An Iowa native, was an experienced officer prior to the Korean War. He graduated from West Point in 1927, beginning his military career. He was a boxing referee at the 1936 Olympics in Berlin, and was a military attache in Berlin at the time of the attack on Pearl Harbor. During WWII he served with the Coastal Artillery Corps, but by the war’s end he was working in US intelligence. By 1950, he was the director of intelligence for the US Air Force.
As a high-ranking intelligence official, Lovell was initially stationed stateside at the Pentagon, but by late 1950, that changed. On Thanksgiving Day, Nov 23, 1950, his daughter Nancy recalled her father packing his bags, as he was going on temporary assignment to the 5th Air Force.
Despite his high-ranking position, on December 4, 1950, Jack was aboard a RB-45 Tornado jet on a reconnaissance flight near the Yalu River, the boundary between North Korea and China. The men took off from Yokota Air Base around lunchtime that day, flying into blue skies never to return.
It is not officially known why he was aboard such a secretive flight. Lovell was likely overseeing the use of RB-45s for spying during the war and wanted to be on board for a flight to see first hand the risks that crews were taking by piloting such planes into Chinese and possibly Soviet air space. Howard Barkley, who served with Lovell in intelligence during WWII, said this of his comrade:“He was a leader, and the qualities of leadership require sometimes taking risks.”
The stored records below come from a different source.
DFT (PBEsol) run on Σ11 (554)/(-1-18)[1-10] asymmetric tilt grain boundary in bcc Mo (remark: not checked against measurements) finished: work of separation = 4.84 J/m²
DFT (PBEsol) run on (32-52) twin boundary in hcp hafnium (remark: not checked against measurements; a lower structure may exist; the work of separation may be too high; may not be converged; may depend on the cell's size; the boundary is a wide layer) finished: work of separation = 3.46 J/m²
DFT (PBEsol) run on the (21-34) twin boundary in hcp Ru (remark: not checked against measurements) finished: work of separation = 5.24 J/m²
DFT (PBEsol) run on the Σ57 (558)[1-10] symmetric tilt grain boundary in bcc W (remark: not checked against measurements) finished: work of separation = 5.66 J/m²
RPBE run on the Σ11 (332)[1-10] symmetric tilt grain boundary in fcc Al (remark: not checked against measurements) finished: work of separation = 1.22 J/m²
r2SCAN meta-GGA run on [1-10]-axis Σ3 (55-4)/(-1-18) asymmetric tilt CSL boundary in Nb (bcc) (remark: not checked against measurements) finished: work of separation = 4.46 J/m²
r2SCAN meta-GGA run on Σ83 (119)[1-10] symmetric tilt grain boundary in rock-salt ZrN (remark: not checked against measurements; the cut leaves faces that lie above the crystal's plain ones) finished: work of separation = 1.56 J/m²
DFT (PBEsol) run on the (22-41)[1-100] symmetric tilt grain boundary in hcp Zr (remark: not checked against measurements; may depend on the cell's size; the boundary is a wide layer) finished: work of separation = 3.26 J/m²
DFT (PBEsol) run on fcc rhodium (111) junction containing 7.1 fluorine atoms per square nanometre at the interface, stack order bottom → top, close-packed atomic rows parallel, both electrodes aligned (remark: the same calculation in r2SCAN missed its lab check; an idealized interface) finished: work of separation (at the weakest cut) = 2.48 J/m²
r2SCAN meta-GGA run on Σ61 (650)[001] symmetric tilt grain boundary in fcc Cu (remark: not checked against measurements; a lower structure may exist; may depend on the cell's size) finished: work of separation = 3.31 J/m²
RPBE run on O at 8 atoms per nm² sandwiched by CsCl-type RhAl(110) on either side, written bottom/top, parallel close-packed rows (remark: the same calculation in r2SCAN missed its lab check; an idealized interface; the parted faces rebuild; a lower structure may exist) finished: work of separation (at the weakest cut) = 1.61 J/m²
r2SCAN meta-GGA run on the (11-25) twin boundary in WC-type WC (remark: not checked against measurements) finished: work of separation = 5.22 J/m²
RPBE run on [1-210]-tilt (20-25) symmetric grain boundary in hexagonal close-packed osmium (remark: not checked against measurements; a lower structure may exist; the cut leaves faces that lie above the crystal's plain ones; may depend on the cell's size) finished: work of separation = 5.35 J/m²
r2SCAN meta-GGA run on Σ13 (320)[001] symmetric tilt grain boundary in rutile TiO2 (remark: not checked against measurements; may depend on the cell's size) finished: work of separation = 0.60 J/m²
r2SCAN meta-GGA run on Σ7 (321)[-111] symmetric tilt grain boundary in L12 Al3Sc (remark: not checked against measurements) finished: work of separation = 2.06 J/m²
RPBE run on Σ9 (114)[1-10] symmetric tilt grain boundary in bcc Fe (remark: not checked against measurements) finished: work of separation = 3.19 J/m²
DFT (PBEsol) run on the Σ3 (11-1)/(-1-15)[1-10] asymmetric tilt grain boundary in rock-salt MgO (remark: not checked against measurements) finished: work of separation = 1.95 J/m²
DFT (PBEsol) run on (32-51) twin in TaN (WC prototype) (remark: not checked against measurements) finished: work of separation = 4.01 J/m²
RPBE run on (102) twin interface in TiSi2 (C54 structure), a < b < c (remark: not checked against measurements; the work of separation may be too high; may not be converged) finished: work of separation = 2.59 J/m²
DFT (PBEsol) run on the Σ11 (113)[1-10] symmetric tilt grain boundary in rock-salt TiN (remark: not checked against measurements) finished: work of separation = 2.70 J/m²
RPBE run on Σ25(430)[001] symmetric tilt GB in fcc Au (remark: not checked against measurements; may depend on the cell's size) finished: work of separation = 1.09 J/m²
r2SCAN meta-GGA run on the Σ3 (552)/(112)[1-10] asymmetric tilt grain boundary in CsCl-type RuAl (remark: not checked against measurements) finished: work of separation = 3.96 J/m²
RPBE run on Σ27 (115)[1-10] symmetric tilt grain boundary in fluorite CoSi2 (remark: not checked against measurements; may include another fault beside the boundary; a lower structure may exist) finished: work of separation = 3.08 J/m²
r2SCAN meta-GGA run on fcc iridium (001) junction containing 6.8 nitrogen atoms per square nanometre at the interface, written bottom/top, parallel close-packed rows (remark: this method missed its lab check; an idealized interface) finished: work of separation (at the weakest cut) = 3.69 J/m²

Computed values

With HSE06 hybrid DFT, we obtain for Pt on Ga's site in InGaZnO4 in P2/m (Ga and Zn ordered in rows, charge 0, spin 1/2, about Cs symmetry, nucleus: O with 2 Ga at 1.88 to 2.15 Å and 2 Zn at 1.99 Å, 3.61 Å from the atom with the most spin) (remark: the sign means little, as η is near 1) a quadrupole coupling eQVzz/h of ¹⁷O of -2.54 MHz and a field-gradient asymmetry η of 0.90.
With r2SCAN on HSE06 geometries, we obtain for the Mg_{Si}-v_{O} associate in alpha-quartz SiO2 in P3_221, No. 154 (charge +1, spin 1/2, about C1 symmetry, nucleus: O with 2 Si at 1.60 to 1.63 Å, 2.51 Å from the atom with the most spin) (remark: HSE06, which gave the structure, may spread the hole too far) a quadrupole coupling eQVzz/h of ¹⁷O of -4.86 MHz and a net spin on the atom (in its Voronoi cell) of 0.064 electrons.
Calculations on Al_{Hf} in HfZrO4 in Pc, No. 7 (polar orthorhombic phase, Hf and Zr in alternate (001) planes, charge +1, spin 1, about C1 symmetry, nucleus: O with 1 Al at 1.88 Å and 2 Zr at 2.06 to 2.22 Å, 2.61 Å from the atom with the most spin) with HSE06 hybrid DFT (remark: a lower, rearranged state exists; the sign means little, as η is near 1) yield a quadrupole coupling eQVzz/h of ¹⁷O of -2.18 MHz and a field-gradient asymmetry η of 0.97.
Calculations on Zr_{Hf} in monoclinic HfO2 (charge -1, spin 1/2, about C1 symmetry, nucleus: O with 3 Hf at 2.12 to 2.24 Å and 1 Zr at 2.25 Å, 2.25 Å from the atom with the most spin) with PBEsol on HSE06 geometries (remark: the sign means little, as η is near 1) yield a quadrupole coupling eQVzz/h of ¹⁷O of -0.58 MHz.
With r2SCAN on HSE06 geometries, we obtain for the Al_{Ti}-v_{O} associate in anatase (TiO2) (charge +2, spin 1/2, about C1 symmetry, nucleus: O with 3 Ti at 1.93 to 2.00 Å, 2.71 Å from the atom with the most spin) (remark: the defect's images may have set the spin's place) a quadrupole coupling eQVzz/h of ¹⁷O of -0.98 MHz and a net spin on the atom (in its Voronoi cell) of 0.047 electrons.
Calculations on Ge on Al's site next to a vacancy of O in α-Al2O3 in R-3c (charge -2, spin 1/2, about C1 symmetry, nucleus: O with 3 Al at 1.76 to 1.83 Å, 2.64 Å from the atom with the most spin) with r2SCAN on HSE06 geometries yield a quadrupole coupling eQVzz/h of ¹⁷O of 2.70 MHz and a net spin on the atom (in its Voronoi cell) of 0.064 electrons.
With r2SCAN on HSE06 geometries, we obtain for Mg on In's site next to a vacancy of In in bixbyite In2O3 in Ia-3 (charge 0, spin 1, on the In site with 6 O at a mean 2.18 Å and the In site with 6 O at a mean 2.19 Å, about C1 symmetry, nucleus: O with 3 In at 2.07 to 2.15 Å, 2.82 Å from the atom with the most spin) a quadrupole coupling eQVzz/h of ¹⁷O of 5.15 MHz and a net spin on the atom (in its Voronoi cell) of 0.053 electrons.
Calculations on v_{Mg} in periclase (MgO) (charge 0, spin 1, about D4h symmetry, nucleus: O with 6 Mg at 2.08 to 2.15 Å, 2.94 Å from the atom with the most spin, mean of 8 alike) with r2SCAN on HSE06 geometries (remark: HSE06, which gave the structure, may spread the hole too far) yield a quadrupole coupling eQVzz/h of ¹⁷O of -0.71 MHz and a net spin on the atom (in its Voronoi cell) of 0.034 electrons.
Calculations on interstitial H in α-quartz GeO2 in P3121 (charge 0, spin 1/2, about C1 symmetry, nucleus: O with 2 Ge at 1.74 to 1.82 Å, 1.82 Å from the atom with the most spin) with r2SCAN on HSE06 geometries (remark: this charge is never the stable one; the sign means little, as η is near 1) yield a quadrupole coupling eQVzz/h of ¹⁷O of 6.16 MHz.
Calculations on Fe_{Sn} in tetragonal rutile SnO2 (charge +1, spin 3/2, about D2h symmetry, nucleus: O with 1 Fe at 1.93 Å and 2 Sn at 2.12 Å, 1.93 Å from the atom with the most spin, mean of 2 alike) with r2SCAN on HSE06 geometries (remark: the ground state is unsure; the sign means little, as η is near 1) yield a quadrupole coupling eQVzz/h of ¹⁷O of 7.42 MHz.
With r2SCAN on HSE06 geometries, we obtain for N_{O} in hafnon (HfSiO4) (charge 0, spin 1/2, about Cs symmetry, nucleus: O with 1 Si at 1.62 Å and 2 Hf at 2.11 to 2.28 Å, 2.85 Å from the atom with the most spin, mean of 2 alike) a quadrupole coupling eQVzz/h of ¹⁷O of -2.69 MHz and a net spin on the atom (in its Voronoi cell) of 0.009 electrons.
Calculations on the Mg_{Zn}-v_{Zn} associate in wurtzite ZnO in P6_3mc, No. 186 (charge 0, spin 1, about C1 symmetry, nucleus: O with 3 Zn at 2.00 to 2.01 Å, 3.66 Å from the atom with the most spin) with r2SCAN on HSE06 geometries yield a quadrupole coupling eQVzz/h of ¹⁷O of -6.49 MHz and a net spin on the atom (in its Voronoi cell) of 0.556 electrons.
Calculations on the O_{N}-v_{N} associate in sinoite (Si2N2O) (charge +1, spin 1/2, about C1 symmetry, nucleus: O with 2 Si at 1.70 to 1.71 Å, part of the defect, 4.61 Å from the atom with the most spin) with r2SCAN on HSE06 geometries (remark: this charge is never the stable one) yield a quadrupole coupling eQVzz/h of ¹⁷O of 5.56 MHz and a net spin on the atom (in its Voronoi cell) of 0.030 electrons.
With r2SCAN on HSE06 geometries, we obtain for a vacancy of O in monoclinic ZrO2 in P21/c (charge -1, spin 1/2, on the O site with 4 Zr at a mean 2.21 Å, about C1 symmetry, nucleus: O with 3 Zr at 2.02 to 2.11 Å, 2.1 Å from the atom with the most spin) a quadrupole coupling eQVzz/h of ¹⁷O of 0.49 MHz and a net spin on the atom (in its Voronoi cell) of 0.040 electrons.
Calculations on the v_{Sr}-H_{i} associate in tetragonal SrTiO3 in I4/mcm, No. 140 (charge 0, spin 1/2, about C1 symmetry, nucleus: O with 2 Ti at 1.88 to 1.98 Å and 3 Sr at 2.61 to 2.78 Å, 2.77 Å from the atom with the most spin) with DD-PBE0 on HSE06 geometries (remark: this charge is never the stable one; some of the distortion may be the host's own; the sign means little, as η is near 1) yield a quadrupole coupling eQVzz/h of ¹⁷O of -1.13 MHz.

Calculated properties

Within PBEsol, CGeNbSn (space group P3m1, No. 156) is found to have an energy of formation of 0.6 eV per atom.

Within PBE, Mg6O4SSe (space group P-3m1, No. 164) (SL with (m, n) = (2, 2)) (remark: doubtful: it includes the strain energy of another functional's geometry) is found to have an energy of formation of -2.0 eV per atom.

S2V (space group I-42d, No. 122) was studied in LDA (remark: doubtful: it includes the strain energy of another functional's geometry), where its energy of formation equals -0.6 eV per atom.

Within PBEsol, CdSSeZn (space group P3m1, No. 156) is found to have an energy of formation of -0.6 eV per atom.

Within vdW-DF-cx, Si2TiZr (space group Pmn2_1, No. 31) is found to have an energy of formation of -0.9 eV per atom.

HfZrTi2Si2Ge2 (space group Pm) (2 + 2 superlattice) was studied in PET-MAD-S 1.6 (machine-learned potential), where its energy of formation equals -0.8 eV per atom.

Within rev-vdW-DF2, a two-dimensional crystal of CoO2 is found to have an energy of formation of -1.0 eV per atom.

Within PET-OMat-S (machine-learned potential), HfTiSi2 (space group P21/m) is found to have an energy of formation of -0.8 eV per atom.

TiW2VC2 (space group Pm) was studied in PBE, where its energy of formation equals -0.4 eV per atom.

MoRe3 (space group P-6m2) was studied in LDA (remark: doubtful: it includes the strain energy of another functional's geometry), where its energy of formation equals 0.1 eV per atom.

CuZnO2 (space group P3m1) was studied in LDA, where its energy of formation equals -1.1 eV per atom.

S2Se2SnTi (space group P3m1, No. 156) was studied in PBE+D3(BJ), where its energy of formation equals -0.8 eV per atom.

Li4Ag2BiSb (space group P-4m2) (1 + 1 superlattice) was studied in r2SCAN, where its energy of formation equals -0.4 eV per atom.

Within r2SCAN, MgP2V (space group P6_3/mmc, No. 194) (remark: doubtful: it includes the strain energy of another functional's geometry) is found to have an energy of formation of -0.6 eV per atom.

Within LDA, AuNiPdSn (space group P3m1, No. 156) (remark: doubtful: it includes the strain energy of another functional's geometry) is found to have an energy of formation of -0.1 eV per atom.

Within PBE+D4, Hg2SSe2TeZn2 (space group R3m, No. 160) (SL with (m, n) = (2, 2)) (remark: doubtful: it includes the strain energy of another functional's geometry) is found to have an energy of formation of -0.3 eV per atom.

Within PBE, InGaSeS (space group Pm) (3 + 3 superlattice) (remark: doubtful: it includes the strain energy of another functional's geometry) is found to have an energy of formation of -0.5 eV per atom.

AlAsScV (space group Pm, No. 6) was studied in SCAN (remark: doubtful: it includes the strain energy of another functional's geometry), where its energy of formation equals -0.4 eV per atom.

AgCl2Na (space group Pmmn, No. 59) (SL with (m, n) = (2, 2)) was studied in PBEsol, where its energy of formation equals -1.1 eV per atom.

GeNi4Si3 (space group Pm, No. 6) was studied in r2SCAN (remark: doubtful: it includes the strain energy of another functional's geometry), where its energy of formation equals -0.4 eV per atom.

CoCu2Pt (space group P4mm, No. 99) was studied in SCAN (remark: doubtful: it includes the strain energy of another functional's geometry), where its energy of formation equals -0.1 eV per atom.

Within PBE, tetragonal H2Hf (remark: doubtful: it includes the strain energy of another functional's geometry) is found to have an energy of formation of -0.5 eV per atom. As measured, H2Hf (I4/mmm) has a formation enthalpy of -132 kJ/mol.

MoS4Ta (space group Cm, No. 8) was studied in r2SCAN+D3(BJ), where its energy of formation equals -1.2 eV per atom.

BiGaInSb (space group R3m, No. 160) (SL with (m, n) = (1, 1)) was studied in PET-MAD-S 1.6 (machine-learned potential), where its energy of formation equals -0.1 eV per atom.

Lovell’s plane was likely doing reconnaissance in response to the massive Chinese offensive into Korea and the on-going battle at Chosin. Their flight was top secret, and is not mentioned in any official air force histories of the Korean War. There are only two recorded instances of this plane being used in reconnaissance during the war—this instance would make three.
On his flight that day, Jack’s RB-45 Tornado plane was shot down by Soviet Migs some 45 miles east of Andung, China, just across the Yalu from Sinuiju, North Korea. Two crew members—co-pilot Capt. Jules E. Young, 29, of East Rochester, N.Y., and 1st Lt. James J. Picucci, 32, of New York City, the navigator—were likely killed in the crash.
A soviet report indicated seeing one parachute emerge from the aircraft, belonging to the pilot, Captain Charles McDonough, who managed to survive the attack and was subsequently captured behind enemy lines.
Another pilot, Hamilton Shaw, recalled seeing McDonough at a prison in North Korea. He last saw him being taken away in an Ox cart and noted he was in rough shape. McDonough had spent several days evading capture, suffered severe frostbite, and sought shelter from a family home in North Korea, only for them to turn him over to Communist forces. After being in captivity for two weeks, Charles died on Dec 18, and his interrogation was never finished.
For John Lovell, his fate is uncertain. It is likely that he died in the plane crash, though in May 1951, Lovell’s name was picked up by US intelligence in an “enemy broadcast” in China, suggesting he had been captured. In 1953, his name was listed as one of 71 Americans still in Communist captivity after the final prisoner exchange in September.
In 1954, the US government declared Colonel Lovell was dead. In John's honor, his family chose to have a memory stone placed here in Gettysburg National Cemetery. When his wife Norma passed away in 2000, she was buried next to John’s memory stone in Section 3.